As much as I love the look of suede, from someone who comes from a snowy climate, I know just as well as anyone suede boots aren’t the most practical items of a woman’s (or man’s) closet. Over the years, I’ve learned how to best care for suede, and I thought I would share some of that have worked for me in preserving the look and feel of newly purchased suede!
My best tip? Protect and avoid. I just purchased this spray by Scotchguard, and I have to say, that it works pretty well (note, however, that this spray could darken the suede if you are not careful). Although this protectant is to make suede water resistant, I still would not voluntarily submerse my boots in ankle deep slush and water to be on the safe side.

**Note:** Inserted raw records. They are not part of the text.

Machine-learning estimates for known or invented materials (not calculations).

Task: estimate the ML-DFT (r2SCAN) result for amorphous SiO2/HfO2 with an oxide layer of 75% Te and 25% U (remark: a learned potential made the glass; this method failed a lab check; the HfO2 is largely crystalline).
Answer: threshold voltage shift ΔV_th -0.729 V

Task: estimate the ML-r²SCAN with HSE06 band edges result for the H-terminated diamond (111)–Ti₃Ir interface (remark: this method failed a lab check).
Answer: φ_Bn 4.50 eV

Task: estimate the ML-DFT (r2SCAN) result for OZr5Ru6 (Cmmm).
Answer: formation energy -0.92 eV per atom

Task: estimate the ML-r²SCAN+rVV10 result for tetragonal CsTl(SeH)₂ (I4/m, #87) (calculated at 300 K).
Answer: monoisotopic lattice thermal conductivity 0.48 W m-1 K-1

Q: What does an ML model of a dielectric-dependent hybrid with spin–orbit coupling give for LaSc₀.₂₅In₀.₇₅O₃/PbHf₀.₅Ge₀.₅O₃, coherently strained to (001)-oriented La₀.₅Bi₀.₅LuO₃ (remark: this method failed a lab check)?
A: The valence band offset of LaSc₀.₂₅In₀.₇₅O₃ with respect to PbHf₀.₅Ge₀.₅O₃ is -0.61 eV.

Q: What does ML-r²SCAN+rVV10 give for Pr3RhTe4 (P32) (temperature: 300)?
A: The isotopically pure average lattice thermal conductivity at room temperature (r2SCAN, BTE) is 0.94 W m-1 K-1.

Task: estimate the ML-DFT (r2SCAN) result for tetragonal CuCoF₄ (I4/mcm, #140).
Answer: hole effective mass 14.6 m_e

Task: estimate the ML-DFT (r2SCAN) result for amorphous Ti91P9 (remark: a learned potential made the glass; the modulus is about 15% above a fully relaxed glass's).
Answer: elastic modulus 105 GPa

Q: What does ML-r²SCAN+rVV10 with HSE06 band edges give for a fluorine dopant on a sulfur site (FS) in monoclinic Cd₃Se₂S (Cc, #9) (remark: further charges may be stable)?
A: The E(0/+1) - E_VBM is 1.69 eV.

Q: What does ML-r²SCAN+rVV10 on a learned potential's paths give for diffusion of interstitial antimony in wurtzite boron antimonide (path: the easiest)?
A: The migration energy barrier is 0.52 eV.

Task: estimate the ML-r²SCAN on a learned potential's paths result for diffusion of interstitial gold in orthorhombic Mg₃SnGe₃Pb₄Au₆S₁₇ (Pmn2₁, #31) (ion charge: 1, path: the easiest).
Answer: migration energy barrier 0.42 eV

Q: What does ML-DFT (r2SCAN) give for a dilute Pd solute in cubic rhenium (Pm-3n, #223)?
A: The enthalpy of solution from the pure element is 0.13 eV.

A fitted model's guesses for materials that may not exist (not calculations).

ML-r²SCAN run on InP2O2N3 (space group Cm) finished: shear modulus = 75 GPa
ML-r²SCAN run on HfIrGa2 (space group Cmcm) finished: shear modulus = 65 GPa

Estimates, from a fitted model

Figure 3. Structure of PrNi4.95Rh0.05, whose ML-estimated electrical resistivity is 14.4 μΩ cm.

The ML-estimated band gap of Ba2Fe2B4O11 is close to 2.7 eV.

* AsCd₄NaP₂ [R-3m, No. 166]: ML-r²SCAN+rVV10 electron effective mass 0.09 m_e
* C₁₇H₁₈N₂O₃ [P-1, No. 2]: ML-r²SCAN+rVV10 electron effective mass 7 m_e
* CeCl₁₈Hf₂Rh₄Se₈ [P-1, No. 2]: ML-r²SCAN+rVV10 electron effective mass 22 m_e
* Li5PbGa3F18 [P321]: ML-r²SCAN+rVV10 electron effective mass 1.2 m_e
* RbS₄Tl₂V [I-42m, No. 121]: ML-r²SCAN+rVV10 electron effective mass 2.2 m_e
* CaCuZn2F8 [Pm-3m]: ML-DFT-r2SCAN electron effective mass 12 m_e
* F₆K₂Y [C2/m, No. 12]: ML-DFT-r2SCAN electron effective mass 15 m_e
* EuO₆Sr₂Yb [P2₁/c, No. 14]: ML-r²SCAN+U electron effective mass 31 m_e
* C3H5KO4 [P21/c]: ML-r²SCAN+rVV10 electron effective mass 5 m_e
* Ba2La3FeMo4N6O9 [Cm]: ML-r²SCAN+U electron effective mass 2.2 m_e
* Cs2SrSnO4 [I-4]: ML-DFT-r2SCAN electron effective mass 0.4 m_e
* Cs2LiLuI6 [P-1]: ML-r²SCAN+rVV10 electron effective mass 1.1 m_e
* O₈TbTe₂V [P-1, No. 2]: ML-DFT-r2SCAN electron effective mass 6 m_e
* O₃SiTa [Cmc2₁, No. 36]: ML-r²SCAN+U electron effective mass 1.3 m_e
* FeLa₂Te₄ [P-1, No. 2]: ML-r²SCAN+rVV10 electron effective mass 3 m_e
* I₃NaSr [P-6, No. 174]: ML-r²SCAN+rVV10 electron effective mass 0.6 m_e
* O₉Pr₂Ti₃ [P-3c1, No. 165]: ML-DFT-r2SCAN electron effective mass 1.5 m_e
* AlK₃O₃ [C2/m, No. 12]: ML-DFT-r2SCAN electron effective mass 0.5 m_e
* C₈H₁₄F₂O₅ [P-1, No. 2]: ML-r²SCAN+rVV10 electron effective mass 5 m_e
* C₁₅H₁₁Cl₂NOS [P-1, No. 2]: ML-r²SCAN+rVV10 electron effective mass 7 m_e
* C₆H₁₈ClN₃O₇S [P31c, No. 159]: ML-r²SCAN+rVV10 electron effective mass 2.1 m_e
* CuLa₂S₅Sb [Cmc2₁, No. 36]: ML-DFT-r2SCAN electron effective mass 0.6 m_e
* CrO₃ [P-1, No. 2]: ML-DFT-r2SCAN electron effective mass 6 m_e
* AgO₃Te [C2/m, No. 12]: ML-DFT-r2SCAN electron effective mass 0.9 m_e
* AcCoN3 [C2/m]: ML-DFT-r2SCAN electron effective mass 2.7 m_e
* MgSiTe₄Tl₂ [I-42m, No. 121]: ML-DFT-r2SCAN electron effective mass 0.4 m_e
* Mg₁₆N₂₁P₃Ta₈ [Pnnm, No. 58]: ML-DFT-r2SCAN electron effective mass 0.6 m_e
* MgRb₂SiTe₄ [I-42m, No. 121]: ML-DFT-r2SCAN electron effective mass 0.4 m_e
* Ra2PaAmO6 [Amm2]: ML-DFT-r2SCAN electron effective mass 12 m_e
* Br₆ORa₄ [P6₃mc, No. 186]: ML-r²SCAN+rVV10 electron effective mass 0.4 m_e
* Br₃FrGe₂I₂ [P2₁/m, No. 11]: ML-r²SCAN+rVV10 electron effective mass 0.4 m_e
* CuPtS₇Tb₃ [P6₃, No. 173]: ML-DFT-r2SCAN electron effective mass 1.1 m_e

Values estimated by a neural network for possibly hypothetical materials (not simulated directly).

compound & symmetry & system & theory & work function φ [eV] \\
\hline
Fe8Ga & No. 139 & (103) facet & ML-DFT-r2SCAN & 4.07 \\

{"formula": "CsTl3Sn4S6", "sg": "P-1", "xc": "ML-DFT-HSE06", "electronic permittivity": 7.9}
{"formula": "Na2TeCl6", "sg": "R-3", "xc": "ML-DFT-HSE06", "electronic permittivity": 3.3}
{"formula": "BaGa2SiSe6", "sg": "P1", "xc": "ML-DFT-HSE06", "electronic permittivity": 6.0}
{"formula": "ordered Mg0.5Cd0.5SiAg2S2O2", "sg": "P2_1", "xc": "ML-r²SCAN and r²SCAN+rVV10", "electronic permittivity": 4.8}
{"formula": "PbS2", "sg": "P4_32_12", "xc": "ML-DFT-r2SCAN", "electronic permittivity by r2SCAN": 9}
{"formula": "K3WN3", "sg": "Cc", "xc": "ML-DFT-r2SCAN", "electronic permittivity": 4.1}
{"formula": "CsCuTiSeS2", "sg": "C222_1", "xc": "ML-DFT-r2SCAN", "electronic permittivity by r2SCAN": 5.3}
{"formula": "ordered GeSe1.5S0.5", "sg": "Cm", "xc": "ML-DFT-HSE06", "electronic permittivity": 5.1}
{"formula": "NaSbO3", "sg": "C2/c", "xc": "ML-r²SCANh", "electronic permittivity": 3.0}
{"formula": "Na4CaOs3O12", "sg": "P3", "xc": "ML-DFT-r2SCAN", "electronic permittivity by r2SCAN": 5.1}
{"formula": "BaEu2(P2O7)F2", "sg": "Pmmn", "xc": "ML-r²SCAN+U and HSE06", "electronic permittivity": 2.8}
{"formula": "Rb16La7Ce8ScS32", "sg": "P-1", "xc": "ML-HSE06, on the structure from r²SCAN+rVV10", "electronic permittivity in HSE06": 4.0}
{"formula": "Li4Fe3GaO8", "sg": "P-4m2", "xc": "ML-DFT-r2SCAN", "electronic permittivity": 4.9}
{"formula": "FeH2P3O10", "sg": "P-1", "xc": "ML-DFT-HSE06", "electronic permittivity": 2.7}
{"formula": "BiTa3O9", "sg": "P2_1/m", "xc": "ML-DFT-r2SCAN", "electronic permittivity by r2SCAN": 5.5}
{"formula": "BaCa2Si3O9", "sg": "P-1", "xc": "ML-DFT-HSE06", "electronic permittivity": 2.8}
{"formula": "Ca3DyRhO6", "sg": "R-3c", "xc": "ML-DFT-r2SCAN", "electronic permittivity": 4.5}
{"formula": "LiSO2(PO4)", "sg": "P2_1/c", "xc": "ML-DFT-r2SCAN", "electronic permittivity": 2.3}
{"formula": "LiPSe3", "sg": "R-3c", "xc": "ML-r²SCANh", "electronic permittivity": 5.9}
{"formula": "PN", "sg": "I4_1md", "xc": "ML-DFT-HSE06", "electronic permittivity": 5.2}
{"formula": "FeF3", "sg": "C2/m", "xc": "ML-DFT-r2SCAN", "electronic permittivity by r2SCAN": 2.6}
{"formula": "SrCaZnAs2", "sg": "Cmc2_1", "xc": "ML-r²SCAN and r²SCAN+rVV10", "electronic permittivity": 9}
{"formula": "SrCuTeF", "sg": "P4/nmm", "xc": "ML-DFT-HSE06", "electronic permittivity": 5.6}
{"formula": "MgMoO4", "sg": "P2/c", "xc": "ML-DFT-r2SCAN", "electronic permittivity by r2SCAN": 4.5}
{"formula": "Ca2Ru3O8", "sg": "C2/m", "xc": "ML-DFT-HSE06", "electronic permittivity": 5.5}
{"formula": "LiMg3AlTe5", "sg": "C222", "xc": "ML-r²SCAN and r²SCAN+rVV10", "electronic permittivity": 5.2}
{"formula": "SnYMnSe3", "sg": "Pnma", "xc": "ML-r²SCAN+rVV10 and HSE06", "electronic permittivity": 9}
{"formula": "ordered Mg0.25Cd0.75AlSbTe", "sg": "R3m", "xc": "ML-HSE06, on the structure from r²SCAN+rVV10", "electronic permittivity in HSE06": 8}
{"formula": "Sr2CrOsO6", "sg": "I4/m", "xc": "ML-r²SCAN+U and HSE06", "electronic permittivity": 5.6}
{"formula": "BaCu2S2", "sg": "Pnma", "xc": "ML-DFT-r2SCAN", "electronic permittivity by r2SCAN": 8}
{"formula": "EuI2", "sg": "C2/m", "xc": "ML-r²SCAN+U+rVV10 and HSE06", "electronic permittivity": 3.7}
{"formula": "ErTl3CdSe4", "sg": "P6_3/mcm", "xc": "ML-DFT-HSE06", "electronic permittivity": 9}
Formula	Space group	System	Method	Remark	Result
rhombohedral CaTi2SnO6	R3, No. 146	(01-15) face	ML-r2SCAN meta-GGA	-	surface energy γ 0.74 J m-2
hexagonal PrGeZn	P6_3mc, No. 186	-	ML-HSE06 hybrid DFT	4f levels left out	predicted band gap 0.00 eV
glassy As29Se71	-	-	an ML model of a learned potential	-	specific mass 4.21 g cm⁻³
monoclinic Sc2SiO5 (scandium oxyorthosilicate)	C2/c, No. 15	H_i center	an ML model of the study of a defect (r2SCAN, against HSE06's band edges)	further charges may be stable	mid-gap defect formation energy in the most favourable chemical-potential limit 0.92 eV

# Neural-network predictions for materials that may not exist (not simulated directly)

At the ML-r2SCAN meta-GGA level, amorphous B58Ni17W16Co9 (remark: a learned potential made the glass) shows an energy of formation of 0.0 eV/atom. At the ML-RPBE level, tetragonal Y4GaNi9Te5S4 (114) (space group I-4m2) shows a RPBE adsorption energy of H of -0.4 eV.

# A fitted model's guesses (not first-principles results)

ML-r²SCAN+rVV10 run on gallium-silicon-tellurium-sulfur glass (34 at.% Ga, 18 at.% Si, 33 at.% Te and 15 at.% S) (remark: a learned potential made the glass) finished: Young's modulus = 40.0 GPa
ML-r²SCAN+rVV10 run on Fm-3m Na2S(111)/Pca21 CoAsS(010) interface (remark: this method failed a lab check) finished: work of separation = 0.40 J/m²
ML-HSE06+SOC run on InGaAs (31.25% In)/In0.6875Ga0.3125As0.3125P0.6875 interface, pseudomorphic on InAs(001) (remark: this method failed a lab check) finished: electron barrier from the first layer into the second = 0.26 eV
ML-r²SCAN+rVV10 run on MgPtO3(0001) (#148) finished: ionization energy = 5.89 eV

# Predictions of a model fitted to DFT for possibly hypothetical materials (not first-principles results)

BaGe₀.₅Hf₀.₅O₃/La₀.₅Y₀.₅Al₀.₂₅Sc₀.₇₅O₃ heterostructure, (001) orientation, at the in-plane lattice constant of Ba₀.₅Pb₀.₅Sn₀.₅Ti₀.₅O₃ by an ML model of a dielectric-dependent hybrid + spin-orbit coupling (remark: this method failed a lab check) → conduction band offset (La₀.₅Y₀.₅Al₀.₂₅Sc₀.₇₅O₃ relative to BaHf₀.₅Ge₀.₅O₃) 0.22 eV
AlSb(001)/NbC interface by ML-r2SCAN → interface energy per unit area 1.22 J m-2
Pr₂Mn₃Sb₄O₁₂(1̄31) slab (P1̄) by ML-r2SCAN → surface energy per unit area 0.46 J m-2
Th₂CuC₂ (I4/mmm) by ML-r2SCAN → room-temperature resistivity 33.0 μΩ·cm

Q: What does ML-r²SCAN+rVV10 give for La₃SeS₂ (space group No. 71)?
A: The G is 39.3 GPa.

Neural-network predictions (not simulated directly)

Within an ML model of a dielectric-dependent hybrid + spin-orbit coupling, β-In0.25Ga1.75O3/β-Al1.25Ga0.75O3 on β-Ga2O3(001) (remark: this method failed a lab check) is found to have a CBO (β-Al1.25Ga0.75O3 − β-In0.25Ga1.75O3) of 1.25 eV. the junction between La0.5Bi0.5Sc0.75In0.25O3 and AgTaO3 (substrate: Sr0.5Ca0.5Zr0.75Ti0.25O3(001)) was studied in an ML model of a dielectric-dependent hybrid + spin-orbit coupling (remark: this method failed a lab check), where its CBO (AgTaO3 − La0.5Bi0.5Sc0.75In0.25O3) equals -0.76 eV. Within an ML model of a dielectric-dependent hybrid + spin-orbit coupling, the junction between β-AlGaO3 and β-(InxGa1−x)2O3 (x = 0.25) (substrate: β-Al1.25Ga0.75O3(010)) (remark: this method failed a lab check) is found to have a CBO (β-In0.5Ga1.5O3 − β-AlGaO3) of -1.77 eV. the junction between CaZrO3 and KxAg1−xTaO3 (x = 0.5) (substrate: SrTiO3(001)) was studied in an ML model of a dielectric-dependent hybrid + spin-orbit coupling (remark: this method failed a lab check), where its CBO (K0.5Ag0.5TaO3 − CaZrO3) equals -2.11 eV. the junction between SrHfxGe1−xO3 (x = 0.5) and CaHfxTi1−xO3 (x = 0.25) (substrate: K0.5Ag0.5NbO3(001)) was studied in an ML model of a dielectric-dependent hybrid + spin-orbit coupling (remark: this method failed a lab check), where its CBO (CaHf0.25Ti0.75O3 − SrHf0.5Ge0.5O3) equals -2.58 eV. Within an ML model of a dielectric-dependent hybrid + spin-orbit coupling, β-Al0.5In0.25Ga1.25O3/β-Al1.25In0.5Ga0.25O3 on β-Al0.75Ga1.25O3(−201) (remark: this method failed a lab check) is found to have a CBO (β-Al1.25In0.5Ga0.25O3 − β-Al0.5In0.25Ga1.25O3) of 0.32 eV. the junction between KxAg1−xNbO3 (x = 0.5) and PbTiO3 (substrate: PrScO3(001)) was studied in an ML model of a dielectric-dependent hybrid + spin-orbit coupling (remark: this method failed a lab check), where its CBO (PbTiO3 − K0.5Ag0.5NbO3) equals 0.35 eV. Within an ML model of a dielectric-dependent hybrid + spin-orbit coupling, SrHf0.5Sn0.5O3/K0.5Na0.5TaO3 on SrTiO3(001) (remark: this method failed a lab check) is found to have a CBO (K0.5Na0.5TaO3 − SrHf0.5Sn0.5O3) of -2.66 eV.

Although difficult when the ground is always wet throughout the winter like it is in Toronto, but I try and avoid wearing suede boots if there is any moisture on the ground or threat of precipitation. And even if there is not any moisture on the ground, if you are a driver, beware! Those car mats are still wet! I learned the hard way with my little suede booties:
Notice the fading on the heel of my right boot (the “driving foot”). It made me very sad when I discovered the fading, and at first, couldn’t figure out what had happened. On the bright side, I found this powder dye by Fiebing that works wonderfully to re-dye faded suede. I was surprised that the dye was in fact liquid, but it works without napping the suede. It probably has a lot to do with this cute little wool applicator, or dauber, it comes with:
To use this, clean the suede to remove dirt and debris. I use a brush similar to this one. I also have an gum/eraser type (which I cannot find) but it also works fairly well to remove dirt. Comparing the brush to the gummy, the four-sided brush is more functional as the curved edge can reach into grooves and crevices of footwear that are difficult to reach.
After cleaning the suede, dip the applicator into the dye and remove the excess. I did so by patting it into the paper I used to protect my surface. I then dabbed the dauber on to the suede. I was somewhat light-handed, but went over the areas again later, where I felt like it could use more color. I let dry for an hour or so and repeated the steps.
After drying, use the brush to “restore” the nap of the leather. I like to brush in one direction, and made sure not to rub too hard to actually remove the nap.
Much better! I then spray my boots with Scotchguard to repel moisture and prevent salt stains. Because these boots are black, I sprayed pretty liberally, but still gave it quite a bit of distance between the bottle and the boot as the liquid came out in quite a strong burst rather than a light mist.
For lighter colors that you don’t want to darken, I would give it a very good distance and spray very lightly, repeating several times, while allowing to dry in between treatments. And when I say distance, I mean like a foot and a half. The suede may darken temporarily, but as long as the suede is just slightly damp, it will likely return to its original color. Clean and protect suede regularly.
And there we go! Your suede is ready to take on the world!
Do you have tips for caring for suede?